GRAND RAPIDS, Mich. (WOOD) — El Vocero Hispano was established nearly three decades ago and has been serving the Spanish-speaking community in West Michigan continuously ever since.
Andres Abreu, the founder and owner of the newspaper, moved to the U.S. from the Dominican Republic where he worked as a television and print journalist.
“The first edition was running in February 1993,” Abreu said. “In a couple years the paper (became) the media for the Hispanic community.”
The paper is the largest Spanish-speaking newspaper in the area.
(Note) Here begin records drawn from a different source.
In3AlAs2Sb2 (Fmm2) was studied in r2SCAN meta-GGA (remark: without LO-TO splitting), where its maximum zone-center phonon frequency (no LO-TO splitting) equals 319 1/cm.

BeCd3Se2Te2 (#25) (keeping the BeMg3Se2Te2 lattice) was studied in SevenNet-l3i5 (machine-learned potential) (remark: without LO-TO splitting), where its maximum zone-center phonon frequency (no LO-TO splitting) equals 426 1/cm.

Ba2Ag (#140) (keeping the Ca2Ag lattice) was studied in GGA-PBEsol (remark: without LO-TO splitting), where its maximum zone-center phonon frequency (no LO-TO splitting) equals 134 1/cm.

LiBiTi2O6 (P4mm) was studied in SevenNet-0 (machine-learned potential) (remark: without LO-TO splitting), where its maximum zone-center phonon frequency (no LO-TO splitting) equals 790 1/cm.

Within GGA-PBEsol, ScZn2SbSO5 (P1) (remark: without LO-TO splitting) is found to have a maximum zone-center phonon frequency (no LO-TO splitting) of 645 1/cm.

Within GGA-PBEsol, cobalt monoboride (#63) (+2.25% shear deformation between [010] and [100]) (remark: without LO-TO splitting) is found to have a maximum zone-center phonon frequency (no LO-TO splitting) of 697 1/cm.

SnAgGe (F-43m) (on the lattice of SnPtGe) was studied in PET-OMAD-S (machine-learned potential) (remark: without LO-TO splitting), where its maximum zone-center phonon frequency (no LO-TO splitting) equals 160 1/cm.

Within PET-OMat-S (machine-learned potential), Ca10CuAg (#139) ((110) plane strained biaxially by -1.2%) (remark: without LO-TO splitting) is found to have a maximum zone-center phonon frequency (no LO-TO splitting) of 180 1/cm.

Within PET-OMat-S (machine-learned potential), WC-type TaC (P-6m2) (remark: without LO-TO splitting) is found to have a maximum zone-center phonon frequency (no LO-TO splitting) of 492 1/cm.

HfRhCuAl (F-43m) was studied in GGA-PBEsol (remark: without LO-TO splitting), where its maximum zone-center phonon frequency (no LO-TO splitting) equals 260 1/cm.

vanadium aluminium carbide MAX phase (+1.5% [1-100] uniaxial strain) was studied in GGA-PBEsol (remark: without LO-TO splitting), where its maximum zone-center phonon frequency (no LO-TO splitting) equals 724 1/cm.

La3AuS6 (#2) ((001) plane strained biaxially by -2.4%) was studied in GGA-PBEsol (remark: without LO-TO splitting), where its maximum zone-center phonon frequency (no LO-TO splitting) equals 353 1/cm.

Within rigid-ion Morse (force field), alpha-strontium metasilicate (remark: without LO-TO splitting) is found to have a maximum zone-center phonon frequency (no LO-TO splitting) of 1013 1/cm.

Within CHGNet 0.3.0 (machine-learned potential), Ni2Al (I4/mcm) (at 8 GPa) (remark: without LO-TO splitting) is found to have a maximum zone-center phonon frequency (no LO-TO splitting) of 606 1/cm.

Within HSEsol, AuCuCoSn (#156) (remark: without LO-TO splitting) is found to have a maximum zone-center phonon frequency (no LO-TO splitting) of 276 1/cm.

Zr2SnPtTe8 (#156) was studied in r²SCAN+D3(BJ) (remark: without LO-TO splitting), where its maximum zone-center phonon frequency (no LO-TO splitting) equals 221 1/cm.

Within MACE-MPA-0 (machine-learned potential), Ti6CSb (R-3) (remark: without LO-TO splitting) is found to have a maximum zone-center phonon frequency (no LO-TO splitting) of 548 1/cm.

Within GGA-PBEsol, Mg4Cd2Te3S3 (P1) (remark: without LO-TO splitting) is found to have a maximum zone-center phonon frequency (no LO-TO splitting) of 344 1/cm.

Within HSE06 hybrid DFT, BaRh2Sn (#166) (+0.75% [0001] uniaxial strain) (remark: without LO-TO splitting) is found to have a maximum zone-center phonon frequency (no LO-TO splitting) of 207 1/cm.

Within r2SCAN meta-GGA, WTaTiC3 (#174) (remark: without LO-TO splitting) is found to have a maximum zone-center phonon frequency (no LO-TO splitting) of 677 1/cm.

Within DFT-LDA, ordered Mg0.25Zn0.75Se (#215) (remark: without LO-TO splitting) is found to have a maximum zone-center phonon frequency (no LO-TO splitting) of 307 1/cm.

Within r2SCAN meta-GGA, SrClBr (R-3m) (+0.5% biaxial strain in the (11-20) plane) (remark: without LO-TO splitting) is found to have a maximum zone-center phonon frequency (no LO-TO splitting) of 175 1/cm.

Within PET-OMat-S (machine-learned potential), Ti5C2N3 (#187) (remark: without LO-TO splitting) is found to have a maximum zone-center phonon frequency (no LO-TO splitting) of 665 1/cm.

Within GGA-PBEsol, GaAl2As2Sb (#44) ((010) plane strained biaxially by +2.4%) (remark: without LO-TO splitting) is found to have a maximum zone-center phonon frequency (no LO-TO splitting) of 335 1/cm.

Within HSE06 hybrid DFT, TiCuIn (#186) (keeping the HfCuIn lattice) (remark: without LO-TO splitting) is found to have a maximum zone-center phonon frequency (no LO-TO splitting) of 205 1/cm.

Within HSE06 hybrid DFT, FeRhCoSi (#216) (+1% [001] uniaxial strain) (remark: without LO-TO splitting) is found to have a maximum zone-center phonon frequency (no LO-TO splitting) of 287 1/cm.

Within rVV10, Y2CBr2 (R-3m) (+1.2% shear strain between [11-20] and [0001]) (remark: without LO-TO splitting) is found to have a maximum zone-center phonon frequency (no LO-TO splitting) of 488 1/cm.

Within PET-MAD-S 1.6 (machine-learned potential), RbGaPH (#156) (remark: without LO-TO splitting) is found to have a maximum zone-center phonon frequency (no LO-TO splitting) of 1632 1/cm.

Within MACE-MPA-0 (machine-learned potential), MnCdSe2 (#166) (remark: doubtful: it relaxed to a cell whose proportions differ from the given one's by over 8%; without LO-TO splitting) is found to have a maximum zone-center phonon frequency (no LO-TO splitting) of 270 1/cm.

antiperovskite Mn3HgN (Pm-3m) was studied in HSE06 hybrid DFT (remark: not the ground state; without LO-TO splitting), where its maximum zone-center phonon frequency (no LO-TO splitting) equals 497 1/cm.

Mg2Co3In (#65) was studied in GGA-PBEsol (remark: without LO-TO splitting), where its maximum zone-center phonon frequency (no LO-TO splitting) equals 334 1/cm.

Within EAM (force field), L12-ordered Fe3Pt (remark: without LO-TO splitting) is found to have a maximum zone-center phonon frequency (no LO-TO splitting) of 262 1/cm.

Abreu said the paper has survived a shrinking industry by adapting and investing in new technology. El Vocero Hispano launched its website in 1999. It later expanded to social media, added an app for your phone, and now has a studio that produces videos and brings in guests for live interviews.
Gabriella Hill handles marketing and said she is grateful for the continued support of their readers which keeps the newspaper operating. The circulation is around 5,000 copies per week on average for the printed edition.
“The Hispanic community. It’s really big in West Michigan,” Hill said.
Edith Reyes, the executive director, who works in many roles, including as a reporter, said the paper is able to highlight stories other news organizations will miss.
“When there’s news stories that involve the Hispanic community, I feel like it’s easier for us to talk to the community,” Reyes said.
The paper covers beyond the Spanish-speaking community to keep readers informed about events happening locally and around the world.
“We don’t just focus with the Hispanic community we kind of try teaching them about other communities like the African American, the LGBTQ community so we try including a little bit of that too for them and maybe it’s something that they’re not used to or they’re not aware of,” Reyes said.
Reyes and the team of journalists at the paper say the many hours of work are worth knowing they are providing a crucial service.
“I’m part of history, I kind of feel like, just because I’m helping the community stay up-to-date and know what’s going on in the community,” Reyes said.